Investment giant KKR has offloaded more than 50 industrial properties in major markets across the nation, including the Chicago, Dallas-Fort Worth and Atlanta areas.
The industrial assets, totaling more than 5 million square feet and located in “high-growth, infill markets,” were sold in five separate deals to undisclosed buyers for a combined $560 million, Bisnow reported.
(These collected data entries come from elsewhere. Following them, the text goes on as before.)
First-principles data

According to r²SCAN+rVV10 and r²SCAN, Bi2O2(TeO3) [Aem2] (remark: signs depend on the cell's orientation) has a piezoelectric charge coefficient d15 of 25.5 pC/N, a piezoelectric charge coefficient d24 of -0.8 pC/N, a piezoelectric charge coefficient d31 of -0.7 pC/N, a piezoelectric charge coefficient d32 of -3.8 pC/N and a piezoelectric charge coefficient d33 of 5.2 pC/N.
At the r2SCAN meta-GGA level, ZnBeSe2 [Pmc21] (remark: signs depend on the cell's orientation) shows a piezoelectric charge coefficient d15 of 0.6 pC/N, a piezoelectric charge coefficient d24 of 0.2 pC/N, a piezoelectric charge coefficient d31 of 0.1 pC/N, a piezoelectric charge coefficient d32 of 0.2 pC/N and a piezoelectric charge coefficient d33 of -0.9 pC/N.
According to r²SCAN+rVV10 and r²SCAN, monoclinic InGaTe3 [Cc, No. 9] (remark: signs depend on the cell's orientation) has a piezoelectric charge coefficient d31 of -1.9 pC/N, a piezoelectric charge coefficient d32 of -1.1 pC/N, a piezoelectric charge coefficient d33 of 0.9 pC/N and a piezoelectric charge coefficient d35 of 1.7 pC/N.
According to r²SCAN and HSE06, BaIrTeO6 [P312] (remark: signs depend on the cell's orientation) has a piezoelectric charge coefficient d14 of -3.4 pC/N and a piezoelectric charge coefficient d22 of -2.2 pC/N.
At the r²SCAN+rVV10 and r²SCAN level, tetragonal zinc indium telluride [I-4, No. 82] (remark: signs depend on the cell's orientation) shows a piezoelectric charge coefficient d14 of -5.4 pC/N, a piezoelectric charge coefficient d15 of 2.1 pC/N, a piezoelectric charge coefficient d31 of 1.7 pC/N and a piezoelectric charge coefficient d36 of -5.7 pC/N.
According to r2SCAN meta-GGA, orthorhombic La3AlO6 [Cmc2_1, No. 36] (remark: signs depend on the cell's orientation) has a piezoelectric charge coefficient d15 of 4.1 pC/N, a piezoelectric charge coefficient d24 of 0.7 pC/N, a piezoelectric charge coefficient d31 of -0.9 pC/N, a piezoelectric charge coefficient d32 of -2.9 pC/N and a piezoelectric charge coefficient d33 of 1.0 pC/N.
According to r2SCAN meta-GGA, beta-boron oxide [Cmc2_1, No. 36] (remark: signs depend on the cell's orientation) has a piezoelectric charge coefficient d15 of -0.9 pC/N, a piezoelectric charge coefficient d24 of 4.3 pC/N, a piezoelectric charge coefficient d31 of 0.1 pC/N, a piezoelectric charge coefficient d32 of 1.9 pC/N and a piezoelectric charge coefficient d33 of -1.6 pC/N.
According to r2SCAN meta-GGA, orthorhombic ordered Hg0.5Zn0.5S [Pmn2_1, No. 31] (remark: signs depend on the cell's orientation) has a piezoelectric charge coefficient d15 of 15.8 pC/N, a piezoelectric charge coefficient d24 of 13.3 pC/N, a piezoelectric charge coefficient d31 of 4.7 pC/N, a piezoelectric charge coefficient d32 of 2.6 pC/N and a piezoelectric charge coefficient d33 of -7.0 pC/N.
According to PBEsol+U, NiRhTeO6 [P42nm] (remark: signs depend on the cell's orientation) has a piezoelectric charge coefficient d15 of 5.3 pC/N, a piezoelectric charge coefficient d31 of 0.4 pC/N and a piezoelectric charge coefficient d33 of -0.9 pC/N.
According to r²SCAN+rVV10 and r²SCAN, In3AsP2 [Cc] (remark: signs depend on the cell's orientation) has a piezoelectric charge coefficient d11 of 0.0 pC/N, a piezoelectric charge coefficient d12 of 0.0 pC/N, a piezoelectric charge coefficient d13 of 0.0 pC/N, a piezoelectric charge coefficient d15 of 0.0 pC/N, a piezoelectric charge coefficient d24 of 0.2 pC/N and a piezoelectric charge coefficient d26 of 0.0 pC/N.
According to r²SCAN+U and HSE06, hexagonal Ca2V3O8 [P6_3, No. 173] (remark: signs depend on the cell's orientation) has a piezoelectric charge coefficient d14 of -76.0 pC/N, a piezoelectric charge coefficient d15 of 23.6 pC/N, a piezoelectric charge coefficient d31 of 1.0 pC/N and a piezoelectric charge coefficient d33 of 0.6 pC/N.
According to r2SCAN meta-GGA, hexagonal LuGaO3 [P6_3cm, No. 185] (remark: signs depend on the cell's orientation) has a piezoelectric charge coefficient d15 of 0.7 pC/N, a piezoelectric charge coefficient d31 of 0.2 pC/N and a piezoelectric charge coefficient d33 of -0.5 pC/N.
According to r2SCAN meta-GGA, monoclinic Ga2Se2S [Cc, No. 9] (remark: signs depend on the cell's orientation) has a piezoelectric charge coefficient d11 of 2.7 pC/N, a piezoelectric charge coefficient d12 of 0.2 pC/N, a piezoelectric charge coefficient d13 of -0.7 pC/N, a piezoelectric charge coefficient d15 of 3.1 pC/N, a piezoelectric charge coefficient d24 of 3.3 pC/N and a piezoelectric charge coefficient d26 of 0.1 pC/N.
At the r²SCAN+rVV10 and r²SCAN level, Al4SbAs3 [P-43m] (remark: signs depend on the cell's orientation) shows a piezoelectric charge coefficient d14 of 1.3 pC/N.
At the r²SCAN and HSE06 level, triclinic Gd3Y13O24 [P1, No. 1] (remark: signs depend on the cell's orientation) shows a piezoelectric charge coefficient d21 of 0.0 pC/N, a piezoelectric charge coefficient d22 of 0.1 pC/N, a piezoelectric charge coefficient d23 of 0.0 pC/N, a piezoelectric charge coefficient d24 of -0.1 pC/N, a piezoelectric charge coefficient d25 of 0.0 pC/N and a piezoelectric charge coefficient d26 of 0.0 pC/N.
At the r2SCAN meta-GGA level, Li2ZnGe [F-43m] (remark: signs depend on the cell's orientation) shows a piezoelectric charge coefficient d14 of -13.2 pC/N.
At the r2SCAN meta-GGA level, hexagonal Sm3WO6(BO3) [P6_3, No. 173] (remark: signs depend on the cell's orientation) shows a piezoelectric charge coefficient d14 of -3.2 pC/N, a piezoelectric charge coefficient d15 of 9.1 pC/N, a piezoelectric charge coefficient d31 of 0.7 pC/N and a piezoelectric charge coefficient d33 of 1.7 pC/N.
At the r2SCAN meta-GGA level, trigonal Ca3Al3NbSi2O14 [P321, No. 150] (remark: signs depend on the cell's orientation) shows a piezoelectric charge coefficient d11 of -3.5 pC/N and a piezoelectric charge coefficient d14 of 7.5 pC/N.
At the r²SCAN and PBEsol+U level, CuAl2Cr3Se8 [R3m] (remark: signs depend on the cell's orientation) shows a piezoelectric charge coefficient d15 of 1.7 pC/N, a piezoelectric charge coefficient d22 of 0.6 pC/N, a piezoelectric charge coefficient d31 of 0.7 pC/N and a piezoelectric charge coefficient d33 of -1.1 pC/N.
At the r²SCAN+U and HSE06 level, monoclinic CaLaFeSnO6 [Pc, No. 7] (remark: signs depend on the cell's orientation) shows a piezoelectric charge coefficient d11 of 1.2 pC/N, a piezoelectric charge coefficient d12 of -1.5 pC/N, a piezoelectric charge coefficient d13 of -0.2 pC/N, a piezoelectric charge coefficient d15 of -1.1 pC/N, a piezoelectric charge coefficient d24 of 0.8 pC/N and a piezoelectric charge coefficient d26 of -0.8 pC/N.
At the r2SCAN meta-GGA level, monoclinic BaHfGe2O7 [C2, No. 5] (remark: signs depend on the cell's orientation) shows a piezoelectric charge coefficient d14 of -3.0 pC/N, a piezoelectric charge coefficient d16 of 12.8 pC/N, a piezoelectric charge coefficient d21 of 0.3 pC/N, a piezoelectric charge coefficient d22 of -3.8 pC/N, a piezoelectric charge coefficient d23 of -0.1 pC/N and a piezoelectric charge coefficient d25 of 2.3 pC/N.
At the r²SCAN+U and HSE06 level, BaCoRhO6 [P1] (remark: signs depend on the cell's orientation) shows a piezoelectric charge coefficient d11 of 2.4 pC/N, a piezoelectric charge coefficient d12 of -1.7 pC/N, a piezoelectric charge coefficient d13 of -1.8 pC/N, a piezoelectric charge coefficient d14 of -6.0 pC/N, a piezoelectric charge coefficient d15 of -2.6 pC/N and a piezoelectric charge coefficient d16 of 0.9 pC/N.
According to r²SCAN+rVV10 and r²SCAN, monoclinic KPrGeSe4 [P2_1, No. 4] (remark: signs depend on the cell's orientation) has a piezoelectric charge coefficient d34 of 3.4 pC/N and a piezoelectric charge coefficient d36 of -2.2 pC/N.
According to r²SCAN+rVV10 and r²SCAN, monoclinic AuIn5Te8 [C2, No. 5] (remark: signs depend on the cell's orientation) has a piezoelectric charge coefficient d34 of 7.6 pC/N and a piezoelectric charge coefficient d36 of -1.0 pC/N.
According to r²SCAN+rVV10 and r²SCAN, InTe [P-6m2] (remark: signs depend on the cell's orientation) has a piezoelectric charge coefficient d22 of 0.2 pC/N.
According to r²SCAN+rVV10 and r²SCAN, monoclinic Ba2GeS5 [Cm, No. 8] (remark: signs depend on the cell's orientation) has a piezoelectric charge coefficient d11 of 5.2 pC/N, a piezoelectric charge coefficient d12 of 1.9 pC/N, a piezoelectric charge coefficient d13 of -1.4 pC/N, a piezoelectric charge coefficient d15 of 4.7 pC/N, a piezoelectric charge coefficient d24 of 27.0 pC/N and a piezoelectric charge coefficient d26 of -33.9 pC/N.
At the r²SCAN and PBEsol+U level, tetragonal Mg2RuO4 [P4_122, No. 91] (remark: signs depend on the cell's orientation) shows a piezoelectric charge coefficient d14 of 0.3 pC/N.
At the r2SCAN meta-GGA level, triclinic Cu2ZnSnSeS3 [P1, No. 1] (remark: signs depend on the cell's orientation) shows a piezoelectric charge coefficient d11 of 0.1 pC/N, a piezoelectric charge coefficient d12 of -0.2 pC/N, a piezoelectric charge coefficient d13 of 0.1 pC/N, a piezoelectric charge coefficient d14 of 2.6 pC/N, a piezoelectric charge coefficient d15 of -0.9 pC/N and a piezoelectric charge coefficient d16 of -0.9 pC/N.
According to r2SCAN meta-GGA, monoclinic Ag2HgGeS4 [Pc, No. 7] (remark: signs depend on the cell's orientation) has a piezoelectric charge coefficient d11 of -12.1 pC/N, a piezoelectric charge coefficient d12 of 8.1 pC/N, a piezoelectric charge coefficient d13 of 6.3 pC/N, a piezoelectric charge coefficient d15 of 4.8 pC/N, a piezoelectric charge coefficient d24 of -5.1 pC/N and a piezoelectric charge coefficient d26 of 20.1 pC/N.
According to r2SCAN meta-GGA, Sr2ScGaS5 [Cmc21] (remark: signs depend on the cell's orientation) has a piezoelectric charge coefficient d15 of 3.8 pC/N, a piezoelectric charge coefficient d24 of -2.0 pC/N, a piezoelectric charge coefficient d31 of 0.4 pC/N, a piezoelectric charge coefficient d32 of 4.4 pC/N and a piezoelectric charge coefficient d33 of -2.0 pC/N.
According to r²SCAN+rVV10 and r²SCAN, monoclinic TeSe5 [C2, No. 5] (remark: signs depend on the cell's orientation) has a piezoelectric charge coefficient d14 of 41.7 pC/N, a piezoelectric charge coefficient d16 of 105 pC/N, a piezoelectric charge coefficient d21 of 67.3 pC/N, a piezoelectric charge coefficient d22 of -80.1 pC/N, a piezoelectric charge coefficient d23 of 0.7 pC/N and a piezoelectric charge coefficient d25 of -43.5 pC/N.
According to r²SCAN+rVV10 and r²SCAN, monoclinic GeSbP [Pm, No. 6] (remark: signs depend on the cell's orientation) has a piezoelectric charge coefficient d11 of -5.7 pC/N, a piezoelectric charge coefficient d12 of -0.9 pC/N, a piezoelectric charge coefficient d13 of 1.1 pC/N, a piezoelectric charge coefficient d15 of 0.5 pC/N, a piezoelectric charge coefficient d24 of 2.3 pC/N and a piezoelectric charge coefficient d26 of -2.6 pC/N.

The transaction closed Friday.
The properties were primarily divested from KKR’s Real Estate Partners Americas II fund, which amassed $1.9 billion in commitments and closed in December 2020. With the move, the industrial sector remains the driving force of KKR’s real estate strategy in the U.S.
“Our strong focus on asset quality and market selection gives us flexibility to deliver results for our investors in different market conditions, whether through the sales of large portfolios or individual dispositions of well-bought properties,” KKR’s Ben Brudney told the outlet.
The buyer on the other side of the deal isn’t the only one to have recently snapped up a bundle of Chicagoland warehouses. Swedish private equity company EQT Exeter paid $225 million last month for a nationwide portfolio of industrial properties concentrated in the southwest Chicago suburb of Joliet, a coveted warehousing market. IDI Logistics was the seller in that deal, which included assets in Mississippi and Kentucky and spanned a total of 3.8 million square feet of property, including more than 1 million in Joliet.
KKR’s previous acquisitions this year include 2 million square feet of industrial properties in Phoenix and Atlanta that it bought for $250 million in May. In December 2020, the company expanded its industrial portfolio by adding 9.7 million square feet across seven markets for $835 million.
While KKR has primarily made industrial investments through acquisition, it ventured into ground-up development last year, announcing eight projects totaling 1.8 million square feet in Atlanta, Dallas, Denver and Orlando.
As of the end of July, KKR reported a net income of $1.13 billion and managed assets worth $64 billion.